Zen teaching says that it is better to practice a little than to talk a lot.  Zen masters have therefore recommended that learned understanding be subordinated to study through personal experience.

The time nevertheless came when even Zen students were given to literary pursuits and became so proud of their erudition that they were not ashamed of having no real experience of enlightenment.

 No Set Track

Zen teaching has no set track or fixed pattern.  Sometimes it explains mundane principles, sometimes it expounds transmundane doctrines.  In any case, the purpose is to dissolve people’s sticking points and relieve them of their bondage.  Therefore there is no dogma or doctrinal orthodoxy; the only issue is what will effectively liberate and enlighten people.
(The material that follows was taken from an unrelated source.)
{"compound": "orthorhombic LiRa(CO₃)(OF)", "space_group": "Pmn2₁", "method": "ML-r2SCAN", "highest zone-center longitudinal optical phonon frequency [cm^-1]": 1552}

According to an ancient Zen saying, “If you understand, you can use it on the road; if you do not understand, it becomes a mundane convention.”  Even if people are given mystic teachings for transcendence, if they do not understand them, the teachings become conventional doctrines.

On the other hand, if hearing explanation of worldly principles frees people from clinging and bondage, with the result that they unite directly with the fundamental, then these worldly principles are in that sense profound teachings.

Muso Kokushi (1275-1351)

Excerpted from Dream Conversations On Buddhism and Zen translated by Thomas Cleary 1994

Muso is touching on points we have covered many times over the years.  It is so easy to fool ourselves with our understandings.  Too often there is confusion in thinking that knowing the meaning of a word equals the experience and manifestation of that principle.  Muso aptly draws on Confucius and his style of teaching, where his students had to really incorporate the principles into their actions to master the teaching. 

To whatever degree we live the principles we aspire to, we become the real manifestation of Buddhism, Zen, or even Confucian ideals.  Otherwise the teachings become like superficial encounters, very inspiring during a lecture or retreat, but just another experience that ultimately fades without any deep impact. 

What an open mind to recognize also that liberation can come from many places…, “the only issue is what will effectively liberate and enlighten people.”  

Whether we have a teacher or not, it is still up to us to take the teaching into ourselves, stay with it long enough to see what to do with it, and then remember it each day….our life koan we refine over a lifetime.